# Required action A
According to the article on data lineage, which stakeholders have become the biggest data lineage enthusiasts?
# Required action B
Check each of these statements against the article on data lineage. Answer yes if it agrees and no if it does not, and quote the deciding words each time. (i) In the past, every department understood the concept of data lineage. (ii) The terms "data flow", "data lineage" and "data chain" are often used interchangeably. (iii) The definitions explain how to document data lineage.

# Passage for review
▬▬▬

Data Lineage is an essential component in all business metadata management. Often overlooked, the value of data lineage can be seen in many areas.
There is a growing interest in data lineage for many reasons, across all areas of the enterprise data management community, especially as business metadata becomes more necessary to non-IT professionals.
There are several groups of stakeholders within any company that might be interested in data lineage. Formerly, only the Information Technology (IT) department understood the concept of data lineage and its value. As the explosion of data has affected every business area, business stakeholders have embraced the need for improved metadata management and a deeper approach for data lineage. Stakeholders in finance and risk have become the biggest data lineage enthusiasts.
This hidden interest in data lineage has several reasons:
- appearance of new legislation requirements
- business changes
- an increase in data quality initiatives
- supervisor and audit requirements.
Defining “data lineage”
Industry reference industry guides provide some definitions on data lineage.
However, the definition of data lineage is ambiguous and intercepts other terms, such as “data flow”, “integration architecture”, “data and information (value) chain.” Finally, the definition of data lineage has a lot in common with other data-related terms.
These definitions can serve as a basis for understanding:
Data flow is “the transfer of data between systems, applications, or data sets. Data lineage is a description of the pathway from the data source to their current location and the alterations made to the data along the pathway.”
“[…] data […] has lineage (i.e., a pathway along which it moves from its point of origin to its point of usage, sometimes called the data chain).”
“Data flows are a type of data lineage / metadata documentation that depicts how data moves through business processes and systems. End-to-end data flows illustrate where the data originated, where it is stored and used, and how it is transformed as it moves inside and between diverse processes and systems.”
None of these definitions is clear, and all intersect each other to some extent.
“Data flow”, “data lineage” and “data chain” are terms that describe similar concepts of data movement and transformation. Therefore, these terms often are used interchangeably. Data lineage is a description of the path along which data flows from the point of its origin to the point of its use.
Still, the definitions say nothing about documenting data lineage. To understand the way to document this movement, it is important to know the components that constitute data lineage.
Data lineage components
The same guides give clarification on data lineage component.
“Data flows map and document relationships between data and:
- Application within a business process
- Data stores or databases in an environment
- Network segments (useful for security mapping)
- Business roles, depicting which roles have responsibility for creating, updating, using and deleting data
- Location where local differences occur.”
Therefore, the key components of data flow / lineage are IT system components (applications, databases, network segments) and business processes.

▬▬▬

# Listed records
{"compound": "tetragonal Ge5SiN8", "space_group": "I-4, no. 82", "method": "HSE06@PBE", "theoretical smallest direct gap [eV]": 3.641}
{"compound": "hexagonal HfSiC2", "space_group": "P63mc, no. 186", "method": "GGA-PBE", "average volume per atom [Å3/atom]": 13.3}
{"compound": "trigonal GaB5N3P3", "space_group": "P3m1, no. 156", "system": "external pressure of 1.5 GPa", "method": "GFN1-xTB (tight binding)", "mean density of states in a window of roughly ±0.4 eV centred on EF [states/eV per atom]": 0.093}
{"compound": "monoclinic TiSiC2", "space_group": "Cm, no. 8", "system": "(001) biaxial strain, ε = +0.8%", "method": "r²SCAN", "remark": "doubtful", "electron effective mass m* [m_0]": 5.38}
{"compound": "tetragonal BaSrZr2O6", "space_group": "P4/mmm, no. 123", "system": "(001) biaxial strain, ε = +2.4%", "method": "GGA-PBEsol", "theoretical band gap [eV]": 3.00}
{"compound": "orthorhombic Co3Pd3Ni2", "space_group": "Pmm2, no. 25", "method": "PET-OMat-S (machine-learned potential)", "E_f [eV/atom]": 0.05}
{"compound": "Fe6CoPt5", "space_group": "P4/mmm", "method": "EAM (force field)", "shear modulus (VRH average) [GPa]": 42.90, "Young's modulus E in the Hill approximation [GPa]": 119.6, "elastic tensor component C11 [GPa]": 256.1, "elastic tensor component C12 [GPa]": 175.7, "elastic tensor component C13 [GPa]": 186.2, "elastic tensor component C33 [GPa]": 179.7}
{"compound": "tetragonal Sr2TiPbO6", "space_group": "P4/mmm, no. 123", "method": "r²SCAN", "E_f [eV/atom]": -2.60}
{"compound": "trigonal Mo2Se3Te", "space_group": "P-3m1, no. 164", "system": "P-3m1 atomic arrangement with 6% mixed pairs", "method": "PET-OMat-S+D3(BJ) (machine-learned potential)", "energy relative to the P3m1 ordering with 6% unlike pairs [meV atom⁻¹]": 1.198}
{"compound": "tetragonal SrMg2PAs", "space_group": "P4mm, no. 99", "method": "PET-OMAD-S (machine-learned potential)", "remark": "without LO-TO splitting", "highest Γ-point phonon frequency [cm^-1]": 387}
{"compound": "vanadium(IV) sulfide (VS2)", "system": "freestanding sheet, uniaxial strain εyy = +1.5%, y in-plane and ⊥ shortest lattice vector", "method": "GGA-PBEsol", "remark": "doubtful", "mean density of states in a window of roughly ±0.2 eV centred on EF [states/eV per atom]": 0.449}
{"compound": "orthorhombic HfZrMo2O8", "space_group": "Pmmm, no. 47", "method": "GGA-PBEsol", "E_f [eV/atom]": -2.61}
{"compound": "monoclinic magnesium titanium trioxide (MgTiO3)", "space_group": "C2/c, no. 15", "method": "optB88-vdW", "average volume per atom [Å3/atom]": 12.7, "lab value": "MgTiO3 (R-3): volume 10.26 Å³/atom (diffraction)"}
{"compound": "orthorhombic Ge4S2SeTe", "space_group": "Pmmm, no. 47", "method": "GGA-PBEsol", "E_f [eV/atom]": -0.18}
{"compound": "monoclinic NbVO4", "space_group": "P2/m, no. 10", "method": "GGA-PBE", "remark": "not the ground state", "average volume per atom [Å3/atom]": 11.1}
{"compound": "orthorhombic Ti2VMoSi8", "space_group": "C222, no. 21", "method": "r²SCAN", "mean density of states in a window of roughly ±0.4 eV centred on EF [states/eV per atom]": 0.348}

▬▬▬

# Answer box A
Stakeholders in finance and risk.

# Answer box B
(i) No: "only the Information Technology (IT) department understood the concept of data lineage and its value". (ii) Yes: "these terms often are used interchangeably". (iii) No: "the definitions say nothing about documenting data lineage".